Tuesday, January 26, 2010

THE FISCHER QUEEN


Every Tuesday night my mom, step-dad, and I go out to eat at The Pizza Joint. A couple of weeks ago my mom mentioned my 11th grade English teacher, Miss Amy Fischer. I thought Miss Fischer was one of the coolest teachers ever and my mom knew it. She then told me that back in the day she worked with someone whose son was my age and apparently hated Miss Fischer, so his mom was always telling my mom what a terrible teacher Miss Fischer was. I was stunned that anyone with a working brain could think Miss Fischer was anything less than extraordinary. When she told me the source of the story I understood the problem: this student defintely was not a rocket scientist. But I still didn't get how he didn't find Miss Fischer fascinating.

This conversation took place more than two weeks ago and it is still simmering on the backburner of my brain, so there must be something unresolved here for me. Miss Fischer dropped out of high school because it bored her. She got a GED and went on to college. There were days that we didn't discuss anything concerning literature or grammar or anything related to "English" at all. I do remember a discussion of what you would do if you found out that this was your last day to live. There was also an entire period devoted to proving that God was real. Miss Fischer wanted us to think for ourselves and not spit up a rehash of what our parents thought because their parents thought it before them and so on. Things sometimes got rocky in her class. And I imagine that all those people who liked everything to be "comfortable" were very uncomfortable when Miss Fischer stood on her desk or swung from the ceiling beams to get unruly students' attention.
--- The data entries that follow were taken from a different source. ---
Simulation summary

[HSE06 at r2SCAN's lattice] monoclinic HfO2 [P21/c], Si on Hf's site next to interstitial H, charge -1, C1 symmetry, local vibrational mode: the 3rd highest of 6 (remark: its lab check passed, but had no case like this): harmonic wavenumber = 945 cm-1
[PBEsol on HSE06 geometries] diamond cubic Si [No. 227], antimony-nitrogen pair (Sb(Si)–N(i)), charge +1, spin 1/2, about Cs symmetry, nucleus: Si with 3 Si at 2.34 to 2.36 Å and 1 Sb at 2.66 Å, 5.89 Å from the atom with the most spin (remark: sensitive to the k-mesh; the isotropic part lacks core polarization): isotropic ²⁹Si hyperfine coupling a = -62.8 MHz, axial ²⁹Si hyperfine coupling b (A∥ = a + 2b) = -10.6 MHz
[r2SCAN+rVV10//rev-vdW-DF2] Al(CH3)I2(ads) on Al3Ti(110) with Al termination (remark: the same calculation in rev-vdW-DF2 missed its lab check on binding energies; some starts fell apart, so it may be short-lived): harmonic free energy of adsorption at 10 Pa (200 °C) = -0.73 eV, harmonic free energy of adsorption at 10 Pa (300 °C) = -0.46 eV, harmonic free energy of adsorption at 10 Pa (400 °C) = -0.19 eV
[optB88-vdW//rev-vdW-DF2] CuCl adsorbed on Al-terminated θ-CuAl2(001) (remark: the same calculation in rev-vdW-DF2 missed its lab check; some starts fell apart, so it may be short-lived): adsorption energy (negative if bound) = -3.34 eV, formation energy (against Cu(s), HCl(g) and H2(g)) = -1.32 eV
[ωB97M-V/SMD//B3LYP-D4] first intermediate in the aqueous cleavage of the Si-H bond of SiH2(SiH3)-H (a cluster model of silicon) by OH⁻, 3 further explicit waters, etchant at 1 mol/L, associative path; at this point: adduct: Si-H Wiberg bond order (bond to the leaving group) = 0.90, intrinsic atomic orbital charge on the central Si = 0.54 e, intrinsic atomic orbital charge on the leaving H = -0.19 e, Si-O Wiberg bond order (new bond) = 0.35
[HSE06] alpha-Al2O3, oxygen self-interstitial (O(i)), spin-polarized, total moment 1 μB at charge state +1 and 0 μB at charge state 0 (remark: such values missed their lab check): relaxation energy (charge +1, from the geometry of charge 0) = 1.46 eV, Huang Rhys factor (charge +1, from the geometry of charge 0) = 30, effective phonon energy (charge +1, along the +1/0 configuration coordinate) = 40 meV, relaxation energy (charge 0, from the geometry of charge +1) = 1.81 eV, Huang Rhys factor (charge 0, from the geometry of charge +1) = 30, effective phonon energy (charge 0, along the +1/0 configuration coordinate) = 55 meV
[HSE06 (partly with r2SCAN force constants) + T-matrix and Boltzmann transport] 4H-SiC, boron-on-silicon substitution (B(Si)), 4H, hexagonal silicon site, -1 charge state, defect density 1e20 cm⁻³, electron-phonon scattering neglected, isotropic average (remark: the same calculation in r2SCAN missed its lab check on dopants that give free carriers; the defect's scattering is probably a little low): reduction of the lattice thermal conductivity at 300 K = 16 %, added thermal resistivity at 300 K = 0.42 m K/kW
[scalar-relativistic PBE0] an isolated pair of neutral Cs and La atoms, lowest electronic state found, relative to the separate atoms (remark: not checked against measurements): interaction energy (2.4 Å apart) = 2.443 eV, interaction energy (2.6 Å apart) = 0.865 eV, interaction energy (2.8 Å apart) = 0.121 eV, interaction energy (3 Å apart) = -0.236 eV, interaction energy (3.25 Å apart) = -0.466 eV
[HSE06 (relaxed in HSE06)] F on O's site in amorphous In-Ga-Zn oxide (In:Ga:Zn = 3:1:1), at an O site originally bonded to Zn at 2.00 Å, Zn at 2.06 Å, In at 2.12 Å, In at 2.21 Å (remark: a learned potential made the glass; not checked against measurements; one site in one model): reaction energy of filling the O vacancy (negative if favourable) (from ½F2, charge 0 when empty and +1 when filled, Fermi level at the conduction band minimum) = -4.81 eV, reaction energy of filling the O vacancy (negative if favourable) (from ½F2, charge +2 when empty and +1 when filled, Fermi level at the conduction band minimum) = -4.54 eV
[r2SCAN-D4//ωB97X-D3(BJ)] the gas-phase dissociative ionization e⁻ + In(SiCl3)Cl2 → InCl2⁺ + SiCl3 + 2 e⁻ (remark: not checked against measurements): thermochemical threshold energy at 0 K = 10.52 eV
[r2SCAN] S segregated at the Σ3 (112)[1-10] symmetric tilt grain boundary in fcc Ir, 0.72 nm² per solute atom (remark: only its sign was checked against measurements): Rice-Wang change in the work of separation per solute atom (negative if embrittling) (solute at its most stable site on either fracture surface) = -3.94 eV, change in the work of separation per area (solute at its most stable site on either fracture surface) = -0.87 J/m²
[HSE06 ΔSCF on r2SCAN+rVV10 geometries] amorphous SiO2 with 4.1 OH per nm², F atom (bonded to Si of the surface; accepting an H bond from O) of reacted XeF2 (split into FXe (on O) and F (on Si)), coverage 0.69 per nm² (remark: not checked against measurements; one small patch, and a learned potential made the glass; the surface is metastable, as it has a lower form; other products may be lower): core-level F 1s binding-energy shift (relative to F bonded to Xe in gaseous XeF2) = 1.79 eV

She also brought in her record player and played things like Alice's Restaurant and Simon & Garfunkel so that we could have a better sense of what the 60s felt like.
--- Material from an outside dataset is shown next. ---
Calculated properties

Calculations on RbVWCl6 (rubidium vanadium tungsten chloride) in Cm with r²SCAN+U+rVV10 yield a largest atomic moment of 2.41 μB and a magnetisation of 0.00 T. Calculations on Ni3Fe3Se5S3 in Cm with r2SCAN yield a largest atomic moment of 3.38 μB, a size of the spin polarisation at Fermi level of 63 % and a lead of parallel spins over the best other order of -44 meV per magnetic atom. Calculations on TiFeSi (titanium iron silicide) in Ima2 with PBE yield a largest atomic moment of 0.94 μB, a magnetisation of 0.04 T, a size of the spin polarisation at Fermi level of 11 % and a lead of parallel spins over the best other order of 1 meV per magnetic atom. Calculations on BaEu2ZnO5 (barium europium zinc oxide) in Immm with r2SCAN yield a largest atomic moment of 5.96 μB, a magnetisation of 1.07 T and a lead of parallel spins over the best other order of 5 meV per magnetic atom. Calculations on β-Mn2V2O7 with PBE+U (remark: the magnetic order is undecided) yield a largest atomic moment of 4.20 μB, a magnetisation of 0.79 T and a lead of parallel spins over the best other order of 0.0 meV per magnetic atom. In the lab, Mn2V2O7 (alpha, triclinic, P-1) shows an ordered moment of 5.19 μB (single crystal, for Mn, 4 K, single-crystal neutron diffraction refinement). With r²SCAN+U, we obtain for SrDyV2O6 (strontium dysprosium vanadium oxide) in P-1 (remark: 4f moments left out) a largest atomic moment of 1.39 μB, a magnetisation of 0.00 T and a lead of parallel spins over the best other order of -1.9 meV per magnetic atom. Calculations on Cr(BF4)F in C2/c with r²SCAN+rVV10 yield a largest atomic moment of 3.07 μB, a magnetisation of 0.53 T and a lead of parallel spins over the best other order of 0.0 meV per magnetic atom. With r2SCAN, we obtain for the Ti-Fe-Ga compound TiFe6Ga6 in P6/mmm a largest atomic moment of 2.53 μB, a magnetisation of 0.88 T, a size of the spin polarisation at Fermi level of 6 % and a lead of parallel spins over the best other order of 5.2 meV per magnetic atom. Calculations on the Sc-Mg-Ga compound ScMgGa in Cmcm with r2SCAN yield a largest atomic moment of 0.09 μB, a magnetisation of 0.04 T, a size of the spin polarisation at Fermi level of 20 % and a lead of parallel spins over the best other order of 2 meV per magnetic atom. Calculations on CuFe4Au3O12 (copper iron gold oxide) in Im-3 with r2SCAN yield a largest atomic moment of 3.62 μB, a magnetisation of 0.03 T, a size of the spin polarisation at Fermi level of 60 % and a lead of parallel spins over the best other order of -43 meV per magnetic atom. With r2SCAN, we obtain for Li2RhF7 (lithium rhodium fluoride) in P4_2/m a largest atomic moment of 1.01 μB, a magnetisation of 0.00 T and a lead of parallel spins over the best other order of -4 meV per magnetic atom. With r2SCAN, we obtain for IrBrF5 in P-1 a largest atomic moment of 1.06 μB and a magnetisation of 0.00 T. With r²SCAN+U, we obtain for BeMnCl4 (beryllium manganese chloride) in Pc a largest atomic moment of 4.37 μB, a magnetisation of 0.00 T and a lead of parallel spins over the best other order of -1 meV per magnetic atom. With PBE, we obtain for Gd2CuAl in Fm-3m a largest atomic moment of 7.07 μB, a magnetisation of 1.83 T, a size of the spin polarisation at Fermi level of 16 % and a lead of parallel spins over the best other order of 12 meV per magnetic atom. Calculations on NaEuW2O6 in Fm-3m with r2SCAN yield a largest atomic moment of 6.78 μB, a magnetisation of 0.66 T, a size of the spin polarisation at Fermi level of 7 % and a lead of parallel spins over the best other order of 2 meV per magnetic atom. Calculations on Ba4Ti2O7 (barium titanium oxide) in C2/m with r2SCAN (remark: the magnetic order is undecided) yield a largest atomic moment of 0.34 μB, a magnetisation of 0.09 T, a size of the spin polarisation at Fermi level of 33 % and a lead of parallel spins over the best other order of 0.0 meV per magnetic atom. Calculations on RuO(AsO4) in P4/n with r2SCAN yield a largest atomic moment of 1.17 μB, a magnetisation of 0.00 T and a lead of parallel spins over the best other order of -244.7 meV per magnetic atom. Calculations on Sr2MnWO6 (strontium manganese tungsten oxide) in C2/c with r2SCAN yield a largest atomic moment of 4.11 μB, a magnetisation of 0.00 T and a lead of parallel spins over the best other order of -18.1 meV per magnetic atom. Measurements on Sr2MnWO6 (P21/c) find an ordered moment of 4.54 μB (for Mn, 2.4 K, neutron powder diffraction). With r²SCAN+U, we obtain for Li2CrO3 (lithium chromium oxide) in Ama2 a largest atomic moment of 1.56 μB, a magnetisation of 0.00 T and a lead of parallel spins over the best other order of -2 meV per magnetic atom. With r2SCAN, we obtain for MnVO3 (manganese vanadium oxide) in Cc a largest atomic moment of 3.35 μB, a magnetisation of 0.00 T and a lead of parallel spins over the best other order of -14.2 meV per magnetic atom. Calculations on CuH2F4 in P21/c with r²SCAN+rVV10 yield a largest atomic moment of 0.76 μB, a magnetisation of 0.00 T and a lead of parallel spins over the best other order of -33 meV per magnetic atom. With r²SCAN+U, we obtain for Na23Tb3Mn10O36 (sodium terbium manganese oxide) in P1 (remark: 4f moments left out; the magnetic order is undecided) a largest atomic moment of 2.72 μB, a magnetisation of 0.00 T and a lead of parallel spins over the best other order of -4 meV per magnetic atom. With r2SCAN, we obtain for KCo4O8 (potassium cobalt oxide) in I4/m (remark: the magnetic order is undecided) a largest atomic moment of 0.51 μB, a magnetisation of 0.00 T, a size of the spin polarisation at Fermi level of 0.0 % and a lead of parallel spins over the best other order of -2 meV per magnetic atom. Calculations on ordered Mn2Br2.5Cl2.5 in Cm with r²SCAN+rVV10 yield a largest atomic moment of 4.36 μB, a magnetisation of 0.60 T and a lead of parallel spins over the best other order of 5 meV per magnetic atom.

Last, but certainly not least, the summer before my junior year, Miss Fischer donated her summer to a program called Outward Bound. Outward Bound is for teenagers who are facing jailtime. They can do the time or do Outward Bound. So the first day of school was a recap of this trip spent on a boat catching your meals, dropping your pants and doing your business over the side of a boat (the worst of horrors to a 15-year-old girl), then being dropped on an island for four days to survive with a partner at the end. I kept saying I'd pick jail when I retold the story, but I secretly admired Miss Fischer enormously for doing this. What I understand now is she was telling us right from go how much she cared without telling us how much she cared.
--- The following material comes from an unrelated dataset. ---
According to HSE06, a neutral Nb-on-Mo antisite defect (NbMo) (next to 3 C and 3 N) in NbMo3C2N2 [P-6m2, no. 187] (32-atom supercell, elemental reference states) (remark: doubtful: it includes the strain energy of another functional's geometry) has a formation enthalpy of -1.1 eV. According to PET-OMAD-S (machine-learned potential), the (110) surface of Sr2Sn2Bi [Cmmm] (8.7 Å film) has a surface energy σ of 0.5 J/m². According to r2SCAN, the (110) surface of La5Cu4Zn [P4/mmm] (7.6 Å film) has a mean density of states in a window of roughly ±0.2 eV centred on EF of 0.965 states/eV per atom. According to r2SCAN+D3(BJ)-ATM, a (10-10)-oriented Sc2TiB6 surface [P6/mmm, no. 191] (4.6 Å thick) has a calculated band gap of 0.0 eV. At the HSE06 level, a sheet of Hf2Zr2S5Te3 shows a mean density of states in a window of roughly ±0.4 eV centred on EF of 0.097 states/eV per atom. According to HSE06, the (110) surface of MgY2Te4 [C2/m] (12.2 Å film) has a surface energy σ of 0.5 J/m². At the r2SCAN level, Hg3Te2S [C2, no. 5] shows a calculated band gap of 0.8 eV. At the PET-MAD-S 1.6 (machine-learned potential) level, Ge substituting for Al in HfPdAgAl [F-43m] (1 in 8) shows a substitution energy of 0.8 eV. According to PBEsol+DMFT, zircon-type LuVO4 has a largest paramagnetic-state d-shell local moment at long times of 0.020 μ_B and a maximum instantaneous local moment of a d shell of 1.477 μ_B. At the r2SCAN level, Eu-site Y (YEu) in Eu2MgSi2O7 [P-42_1m, no. 113] (on 1 of 8 sublattice sites) shows a mean density of states in a window of roughly ±0.4 eV centred on EF of 0.081 states/eV per atom, an electron spin polarization in an energy window around EF of 34.08 %, a total magnetization of the cell of 49.46 μ_B and a maximum local spin moment of 6.864 μ_B. At the r2SCAN level, Zn-site Cu (CuZn) (site 2 of 2) in BeHgZn2S4 [R3m, no. 160] (on 1 of 8 sublattice sites) shows a cell parameter a of 3.761 angstrom, a lattice constant c of 38.09 angstrom, an average bond length at the dopant site (4 nearest neighbors) of 2.266 angstrom and an atomic volume change ΔΩ/Ω0 of -1.224 %. According to HSE06+D3(BJ), SiSbSe3 [R-3, no. 148] has a V/N of 25 Å^3/atom. At the r2SCAN level, a (11-20) film of HfN (~8 Å thick, outermost Hf replaced by Mo) shows a mean density of states in a window of roughly ±0.2 eV centred on EF of 0.453 states/eV per atom. At the PET-OMat-S (machine-learned potential) level, a (100)-oriented Co2Ge3O8 surface [C2/m, no. 12] (14.3 Å thick) shows a surface energy σ of 0.5 J/m². At the SevenNet-0 (machine-learned potential) level, the (11-20) surface of ZrNb3N4 [P-6m2] (6.0 Å film) shows a surface energy σ of 1.7 J/m². At the PET-MAD-S 1.6 (machine-learned potential) level, TiPd2Zn [I4/mmm] shows a bulk modulus K of 144 GPa. According to PBEsol, a (100)-oriented PdCu8 surface [I4/mmm, no. 139] (15.3 Å thick) (remark: doubtful) has a mean density of states in a window of roughly ±0.2 eV centred on EF of 0.362 states/eV per atom. At the r2SCAN level, Ta2Nb2TiC5 [R3m, no. 160] shows a mean density of states in a window of roughly ±0.4 eV centred on EF of 0.316 states/eV per atom. At the SevenNet-l3i5 (machine-learned potential) level, AgBO2 [I-42d, no. 122] shows a stiffness matrix element C44 of 84.79 GPa, a VRH Poisson's ratio of 0.337, an aggregate compressional wave velocity VP of 6.859 km/s, a polycrystalline transverse sound velocity of 3.401 km/s and a θD from the mean sound velocity of 535.7 K. At the LDA level, Cs2BaCd2O4 [C2/m] shows a frequency of the lowest Γ-point optical mode (negative values denote imaginary frequencies) of 48.17 cm-1. At the evGW@r2SCAN level, RbK2Br3 [P1, no. 1] shows a calculated band gap of 7.4 eV. At the PBEsol level, In6PSb5 [C2/m, no. 12] shows a mean density of states in a window of roughly ±0.4 eV centred on EF of 0.537 states/eV per atom. According to BEEF-vdW, Cu-site Au (AuCu) in CuO [P4_2/mmc, no. 131] (on 1 of 16 sublattice sites) has a mean density of states in a window of roughly ±0.4 eV centred on EF of 0.566 states/eV per atom. According to r2SCAN, Ta-site Ag (AgTa) in KTaO3 [Pm-3m, no. 221] (with 12.5% silver) (remark: doubtful: the moment doesn't fit the electron count, so bands are partly filled on this k-mesh) has a calculated maximum bandgap in the neighbourhood of the Fermi energy of 1.435 eV and a calculated energy gap between occupied and unoccupied states of 0.000 eV. In experiments on undoped KTaO3 (perovskite, Pm-3m), the band gap is 3.5 eV. At the r2SCAN+SOC level, Hf4InGaN2 [P-6m2, no. 187] (remark: doubtful: it includes the strain energy of another functional's geometry) shows an E_f of -1.2 eV atom⁻¹. At the HSE06 level, Sc3Cu3SeS5 [P31m, no. 157] shows a calculated band gap of 1.9 eV. At the PET-OMat-S (machine-learned potential) level, TaGe [F-43m, no. 216] shows a V/N of 25 Å^3/atom. According to LDA, a neutral Ru-on-Ta antisite defect (RuTa) in Ta2CrRu [Fm-3m, no. 225] (32-site supercell) has a mean density of states in a window of roughly ±0.4 eV centred on EF of 0.607 states/eV per atom. According to r2SCAN+D3(BJ), Se2S [P21] has a cell parameter a of 4.116 angstrom, a lattice parameter b of 8.276 angstrom and a lattice constant c of 4.760 angstrom. At the HSE06 level, a neutral Li interstitial in Rb3KNa2Bi2 [P3m1] (32-atom cell, from the pure elements) (remark: doubtful: it includes the strain energy of another functional's geometry) shows a formation enthalpy of 0.8 eV. At the r2SCAN level, a (11-20)-oriented InAuSb2 surface [P3m1, no. 156] (4.3 Å thick) shows a surface energy σ of 0.4 J/m². According to TM, a (010)-oriented CsRbTlSb surface [Imm2, no. 44] (9.3 Å thick) (remark: doubtful: it includes the strain energy of another functional's geometry) has a surface energy σ of 0.3 J/m².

There are teachers and then there are teachers. Most of them are not Miss Fischers. Most of them are not interested in challenging your personal beliefs or your thinking process. Most of them don't think about the fact that they can impact the person you will be after you leave the institution known as high school. Most of them don't care like she did. Most of them don't see those 45 minutes a day as teaching moments every day. Most of them don't make you better people when you leave their classroom as opposed to just smarter. I have toyed with the idea of teaching off and on since graduating college. It would mean going back to school for education classes, but that isn't why I don't do it. I would only want to do it if I could teach like Miss Fischer. I'm not convinced that in today's society of rules and regulations that Miss Fischer can teach like Miss Fischer.